What is expected: From the records below, transcribe exactly the lines that begin at the line with "Q: What does PET-OMAD-S" and end at the line with "A: The energy of formation is 0.13", both included.

Source material:

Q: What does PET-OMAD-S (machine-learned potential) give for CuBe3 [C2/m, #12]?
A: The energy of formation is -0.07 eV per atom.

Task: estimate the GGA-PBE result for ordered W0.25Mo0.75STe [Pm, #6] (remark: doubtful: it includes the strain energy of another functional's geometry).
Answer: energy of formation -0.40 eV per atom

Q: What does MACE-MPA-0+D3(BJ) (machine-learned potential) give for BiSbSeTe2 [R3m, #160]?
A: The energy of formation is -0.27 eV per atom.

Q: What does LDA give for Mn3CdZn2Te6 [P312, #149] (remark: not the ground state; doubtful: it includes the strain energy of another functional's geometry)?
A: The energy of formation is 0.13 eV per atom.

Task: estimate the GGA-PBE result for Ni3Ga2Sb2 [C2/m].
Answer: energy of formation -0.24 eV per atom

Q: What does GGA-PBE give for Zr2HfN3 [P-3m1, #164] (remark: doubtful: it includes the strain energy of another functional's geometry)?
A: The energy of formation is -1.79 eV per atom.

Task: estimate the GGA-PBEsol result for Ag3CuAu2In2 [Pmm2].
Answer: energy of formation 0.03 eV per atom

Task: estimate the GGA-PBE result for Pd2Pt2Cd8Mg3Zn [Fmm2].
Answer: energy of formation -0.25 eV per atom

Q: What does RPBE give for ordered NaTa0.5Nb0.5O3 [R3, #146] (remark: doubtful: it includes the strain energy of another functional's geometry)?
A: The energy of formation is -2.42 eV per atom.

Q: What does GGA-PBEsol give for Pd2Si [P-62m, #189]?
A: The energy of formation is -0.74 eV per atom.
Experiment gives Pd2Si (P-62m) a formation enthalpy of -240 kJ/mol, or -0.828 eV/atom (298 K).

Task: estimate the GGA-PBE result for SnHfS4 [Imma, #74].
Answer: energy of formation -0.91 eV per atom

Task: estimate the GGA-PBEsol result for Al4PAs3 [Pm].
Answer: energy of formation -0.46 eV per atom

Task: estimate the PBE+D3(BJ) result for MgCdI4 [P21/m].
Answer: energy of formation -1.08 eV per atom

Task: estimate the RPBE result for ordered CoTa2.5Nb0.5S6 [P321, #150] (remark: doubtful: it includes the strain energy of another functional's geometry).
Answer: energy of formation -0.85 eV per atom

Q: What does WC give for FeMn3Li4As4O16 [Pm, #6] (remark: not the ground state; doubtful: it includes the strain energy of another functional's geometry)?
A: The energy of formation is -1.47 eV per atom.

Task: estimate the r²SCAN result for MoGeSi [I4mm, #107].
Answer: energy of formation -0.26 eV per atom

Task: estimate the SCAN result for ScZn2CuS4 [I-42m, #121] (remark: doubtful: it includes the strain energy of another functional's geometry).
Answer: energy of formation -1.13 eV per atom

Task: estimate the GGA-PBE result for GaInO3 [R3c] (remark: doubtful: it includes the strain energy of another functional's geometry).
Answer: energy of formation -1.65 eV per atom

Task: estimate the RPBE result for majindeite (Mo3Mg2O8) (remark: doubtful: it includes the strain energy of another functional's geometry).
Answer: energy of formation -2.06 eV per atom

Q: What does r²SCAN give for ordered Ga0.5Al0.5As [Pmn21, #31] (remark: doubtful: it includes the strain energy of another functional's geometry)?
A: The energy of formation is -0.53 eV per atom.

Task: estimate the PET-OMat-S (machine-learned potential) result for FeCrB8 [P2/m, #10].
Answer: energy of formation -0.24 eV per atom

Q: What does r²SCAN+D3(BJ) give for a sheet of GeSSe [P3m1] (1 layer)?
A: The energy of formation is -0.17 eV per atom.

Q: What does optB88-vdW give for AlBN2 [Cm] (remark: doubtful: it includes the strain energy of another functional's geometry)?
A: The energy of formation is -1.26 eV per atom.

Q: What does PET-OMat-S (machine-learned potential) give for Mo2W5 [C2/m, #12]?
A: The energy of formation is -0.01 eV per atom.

---

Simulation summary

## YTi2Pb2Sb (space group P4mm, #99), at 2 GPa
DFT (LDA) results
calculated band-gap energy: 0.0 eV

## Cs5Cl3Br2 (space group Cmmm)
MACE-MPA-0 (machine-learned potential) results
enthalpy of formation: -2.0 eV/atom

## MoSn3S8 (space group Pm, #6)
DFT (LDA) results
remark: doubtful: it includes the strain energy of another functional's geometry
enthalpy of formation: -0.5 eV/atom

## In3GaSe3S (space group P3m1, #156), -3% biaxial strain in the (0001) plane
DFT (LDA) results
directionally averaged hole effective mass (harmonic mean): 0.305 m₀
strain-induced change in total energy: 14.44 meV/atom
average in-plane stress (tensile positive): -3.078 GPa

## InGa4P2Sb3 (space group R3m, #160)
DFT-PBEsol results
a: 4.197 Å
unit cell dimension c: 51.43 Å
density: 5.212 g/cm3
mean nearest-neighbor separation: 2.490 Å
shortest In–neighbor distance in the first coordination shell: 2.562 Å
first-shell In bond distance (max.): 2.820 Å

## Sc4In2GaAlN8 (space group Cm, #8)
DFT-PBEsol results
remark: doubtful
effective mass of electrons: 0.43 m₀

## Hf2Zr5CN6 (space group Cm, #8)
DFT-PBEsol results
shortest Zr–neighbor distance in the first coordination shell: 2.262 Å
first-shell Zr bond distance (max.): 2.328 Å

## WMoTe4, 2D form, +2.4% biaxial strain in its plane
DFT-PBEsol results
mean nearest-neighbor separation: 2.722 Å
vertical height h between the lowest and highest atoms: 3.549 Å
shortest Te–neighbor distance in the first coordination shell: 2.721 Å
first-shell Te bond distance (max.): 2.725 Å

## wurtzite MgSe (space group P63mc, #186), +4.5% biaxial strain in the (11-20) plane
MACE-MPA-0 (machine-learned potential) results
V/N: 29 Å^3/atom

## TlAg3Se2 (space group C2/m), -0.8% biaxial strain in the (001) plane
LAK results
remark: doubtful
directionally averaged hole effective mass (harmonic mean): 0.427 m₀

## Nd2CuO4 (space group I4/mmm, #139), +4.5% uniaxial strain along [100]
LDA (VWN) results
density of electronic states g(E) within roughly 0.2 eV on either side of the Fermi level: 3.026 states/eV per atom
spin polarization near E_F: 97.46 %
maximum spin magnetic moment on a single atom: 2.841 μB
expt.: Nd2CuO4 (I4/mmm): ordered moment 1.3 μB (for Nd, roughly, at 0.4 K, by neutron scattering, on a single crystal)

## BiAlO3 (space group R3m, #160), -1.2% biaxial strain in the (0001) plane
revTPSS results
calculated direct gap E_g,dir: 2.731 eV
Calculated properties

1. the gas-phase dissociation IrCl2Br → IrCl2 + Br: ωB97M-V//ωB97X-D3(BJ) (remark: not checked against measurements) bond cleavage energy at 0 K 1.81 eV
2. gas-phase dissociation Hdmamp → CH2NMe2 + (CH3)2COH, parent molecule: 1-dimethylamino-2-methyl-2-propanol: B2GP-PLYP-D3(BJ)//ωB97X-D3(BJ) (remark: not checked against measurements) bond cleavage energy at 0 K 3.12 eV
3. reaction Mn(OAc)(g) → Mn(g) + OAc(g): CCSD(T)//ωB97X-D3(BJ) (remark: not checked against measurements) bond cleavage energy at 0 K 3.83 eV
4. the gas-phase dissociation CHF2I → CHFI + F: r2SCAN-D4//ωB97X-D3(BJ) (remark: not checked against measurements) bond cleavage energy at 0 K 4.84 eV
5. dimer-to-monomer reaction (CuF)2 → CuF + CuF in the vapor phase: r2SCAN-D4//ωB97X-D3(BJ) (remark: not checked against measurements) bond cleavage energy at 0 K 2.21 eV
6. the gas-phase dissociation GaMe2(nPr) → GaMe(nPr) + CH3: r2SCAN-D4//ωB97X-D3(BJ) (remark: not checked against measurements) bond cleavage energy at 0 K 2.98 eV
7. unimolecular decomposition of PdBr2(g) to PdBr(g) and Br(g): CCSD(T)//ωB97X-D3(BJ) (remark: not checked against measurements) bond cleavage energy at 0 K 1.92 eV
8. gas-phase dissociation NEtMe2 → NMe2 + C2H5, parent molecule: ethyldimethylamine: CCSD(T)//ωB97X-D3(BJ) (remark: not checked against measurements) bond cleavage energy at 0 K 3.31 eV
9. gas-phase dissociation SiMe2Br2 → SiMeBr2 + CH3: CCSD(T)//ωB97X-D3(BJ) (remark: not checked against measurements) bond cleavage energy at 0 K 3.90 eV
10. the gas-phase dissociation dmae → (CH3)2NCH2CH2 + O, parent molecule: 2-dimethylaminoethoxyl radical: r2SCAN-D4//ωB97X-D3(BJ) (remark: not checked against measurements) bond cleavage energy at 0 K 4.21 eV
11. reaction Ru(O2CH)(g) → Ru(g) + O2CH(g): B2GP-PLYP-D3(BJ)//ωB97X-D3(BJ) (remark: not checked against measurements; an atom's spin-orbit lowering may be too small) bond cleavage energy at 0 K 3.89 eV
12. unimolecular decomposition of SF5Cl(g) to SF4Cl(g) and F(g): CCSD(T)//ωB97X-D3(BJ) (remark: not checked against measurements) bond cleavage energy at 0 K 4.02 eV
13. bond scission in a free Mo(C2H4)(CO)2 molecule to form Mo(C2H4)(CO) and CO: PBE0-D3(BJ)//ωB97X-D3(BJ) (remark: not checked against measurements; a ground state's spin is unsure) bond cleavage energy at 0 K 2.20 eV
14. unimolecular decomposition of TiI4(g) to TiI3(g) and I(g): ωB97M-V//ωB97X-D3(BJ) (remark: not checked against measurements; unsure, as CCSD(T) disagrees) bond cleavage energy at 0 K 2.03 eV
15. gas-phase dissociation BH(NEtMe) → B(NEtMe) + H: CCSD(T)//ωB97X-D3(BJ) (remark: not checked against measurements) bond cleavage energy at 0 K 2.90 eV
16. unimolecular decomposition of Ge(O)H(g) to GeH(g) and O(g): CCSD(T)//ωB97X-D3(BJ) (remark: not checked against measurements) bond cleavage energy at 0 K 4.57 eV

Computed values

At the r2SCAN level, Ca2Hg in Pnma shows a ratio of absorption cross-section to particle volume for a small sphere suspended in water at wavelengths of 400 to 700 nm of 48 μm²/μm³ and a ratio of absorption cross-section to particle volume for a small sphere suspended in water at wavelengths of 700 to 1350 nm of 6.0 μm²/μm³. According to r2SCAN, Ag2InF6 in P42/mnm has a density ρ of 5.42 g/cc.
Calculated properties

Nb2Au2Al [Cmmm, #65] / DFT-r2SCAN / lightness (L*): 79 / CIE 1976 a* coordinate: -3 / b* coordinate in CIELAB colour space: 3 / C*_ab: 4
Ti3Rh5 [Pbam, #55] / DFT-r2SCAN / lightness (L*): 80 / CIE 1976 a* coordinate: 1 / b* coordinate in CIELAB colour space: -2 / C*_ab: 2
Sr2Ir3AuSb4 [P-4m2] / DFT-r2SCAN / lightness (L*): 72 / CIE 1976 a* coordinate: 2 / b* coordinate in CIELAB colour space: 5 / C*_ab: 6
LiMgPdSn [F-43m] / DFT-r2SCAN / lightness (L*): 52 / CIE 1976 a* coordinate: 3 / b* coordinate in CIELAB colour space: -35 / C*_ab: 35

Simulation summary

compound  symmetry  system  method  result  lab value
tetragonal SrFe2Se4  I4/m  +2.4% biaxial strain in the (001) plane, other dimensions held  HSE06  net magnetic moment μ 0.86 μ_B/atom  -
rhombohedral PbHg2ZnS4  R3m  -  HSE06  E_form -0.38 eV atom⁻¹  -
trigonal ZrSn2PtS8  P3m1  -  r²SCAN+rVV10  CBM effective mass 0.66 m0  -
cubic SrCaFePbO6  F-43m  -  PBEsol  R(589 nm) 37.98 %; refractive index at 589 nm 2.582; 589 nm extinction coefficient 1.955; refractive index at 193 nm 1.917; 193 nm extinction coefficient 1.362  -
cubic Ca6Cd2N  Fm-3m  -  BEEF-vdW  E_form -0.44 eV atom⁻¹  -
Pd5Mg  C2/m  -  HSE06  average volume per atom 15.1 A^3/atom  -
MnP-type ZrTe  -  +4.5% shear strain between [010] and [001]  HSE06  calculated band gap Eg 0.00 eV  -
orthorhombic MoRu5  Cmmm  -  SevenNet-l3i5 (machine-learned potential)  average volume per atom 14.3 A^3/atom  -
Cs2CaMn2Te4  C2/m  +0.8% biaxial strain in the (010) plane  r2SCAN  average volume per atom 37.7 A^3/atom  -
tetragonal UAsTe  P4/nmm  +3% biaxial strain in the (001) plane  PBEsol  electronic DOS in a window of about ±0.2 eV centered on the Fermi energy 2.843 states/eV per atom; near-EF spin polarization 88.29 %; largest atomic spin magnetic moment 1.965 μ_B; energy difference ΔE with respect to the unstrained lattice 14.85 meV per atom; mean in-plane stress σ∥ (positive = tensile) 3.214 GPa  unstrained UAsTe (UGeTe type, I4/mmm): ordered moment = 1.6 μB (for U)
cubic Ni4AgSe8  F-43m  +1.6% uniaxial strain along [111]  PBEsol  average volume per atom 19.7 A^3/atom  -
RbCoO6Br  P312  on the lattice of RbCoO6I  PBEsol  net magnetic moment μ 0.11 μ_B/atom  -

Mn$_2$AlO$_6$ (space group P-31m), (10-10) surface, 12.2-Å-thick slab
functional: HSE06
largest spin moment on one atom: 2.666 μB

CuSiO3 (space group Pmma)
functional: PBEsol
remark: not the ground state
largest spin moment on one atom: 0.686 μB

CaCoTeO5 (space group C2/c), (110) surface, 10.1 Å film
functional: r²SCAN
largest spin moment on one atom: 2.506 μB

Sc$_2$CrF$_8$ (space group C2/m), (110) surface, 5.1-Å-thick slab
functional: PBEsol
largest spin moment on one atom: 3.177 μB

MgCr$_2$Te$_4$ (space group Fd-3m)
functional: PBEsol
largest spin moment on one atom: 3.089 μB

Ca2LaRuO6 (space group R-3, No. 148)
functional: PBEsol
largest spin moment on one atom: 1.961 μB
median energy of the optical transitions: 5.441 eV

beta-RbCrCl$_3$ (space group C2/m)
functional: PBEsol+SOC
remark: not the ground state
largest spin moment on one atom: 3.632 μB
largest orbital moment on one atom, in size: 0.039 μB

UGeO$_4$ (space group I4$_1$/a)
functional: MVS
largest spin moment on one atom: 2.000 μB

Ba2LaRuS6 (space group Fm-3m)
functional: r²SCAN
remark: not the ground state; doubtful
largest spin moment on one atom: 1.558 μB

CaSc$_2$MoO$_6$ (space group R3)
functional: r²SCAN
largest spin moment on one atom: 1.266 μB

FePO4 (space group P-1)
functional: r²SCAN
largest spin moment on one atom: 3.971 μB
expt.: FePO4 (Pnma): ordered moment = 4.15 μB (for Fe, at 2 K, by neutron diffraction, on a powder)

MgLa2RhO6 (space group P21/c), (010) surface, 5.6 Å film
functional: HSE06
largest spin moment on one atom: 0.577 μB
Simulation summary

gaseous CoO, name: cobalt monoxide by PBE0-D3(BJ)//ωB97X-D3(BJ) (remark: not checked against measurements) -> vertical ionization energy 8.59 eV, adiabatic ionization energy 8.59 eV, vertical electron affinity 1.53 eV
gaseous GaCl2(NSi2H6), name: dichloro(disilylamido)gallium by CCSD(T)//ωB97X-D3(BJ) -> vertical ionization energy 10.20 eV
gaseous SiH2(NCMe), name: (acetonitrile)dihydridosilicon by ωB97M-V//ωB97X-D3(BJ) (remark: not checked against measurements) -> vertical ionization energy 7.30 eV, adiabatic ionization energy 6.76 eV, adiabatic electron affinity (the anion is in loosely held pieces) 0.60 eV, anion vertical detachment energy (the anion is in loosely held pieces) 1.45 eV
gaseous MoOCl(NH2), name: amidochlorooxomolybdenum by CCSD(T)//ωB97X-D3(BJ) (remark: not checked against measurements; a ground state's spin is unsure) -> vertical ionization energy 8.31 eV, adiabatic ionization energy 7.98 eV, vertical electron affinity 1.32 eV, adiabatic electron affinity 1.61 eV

Solution for this exercise:
Q: What does PET-OMAD-S (machine-learned potential) give for CuBe3 [C2/m, #12]?
A: The energy of formation is -0.07 eV per atom.

Task: estimate the GGA-PBE result for ordered W0.25Mo0.75STe [Pm, #6] (remark: doubtful: it includes the strain energy of another functional's geometry).
Answer: energy of formation -0.40 eV per atom

Q: What does MACE-MPA-0+D3(BJ) (machine-learned potential) give for BiSbSeTe2 [R3m, #160]?
A: The energy of formation is -0.27 eV per atom.

Q: What does LDA give for Mn3CdZn2Te6 [P312, #149] (remark: not the ground state; doubtful: it includes the strain energy of another functional's geometry)?
A: The energy of formation is 0.13 eV per atom.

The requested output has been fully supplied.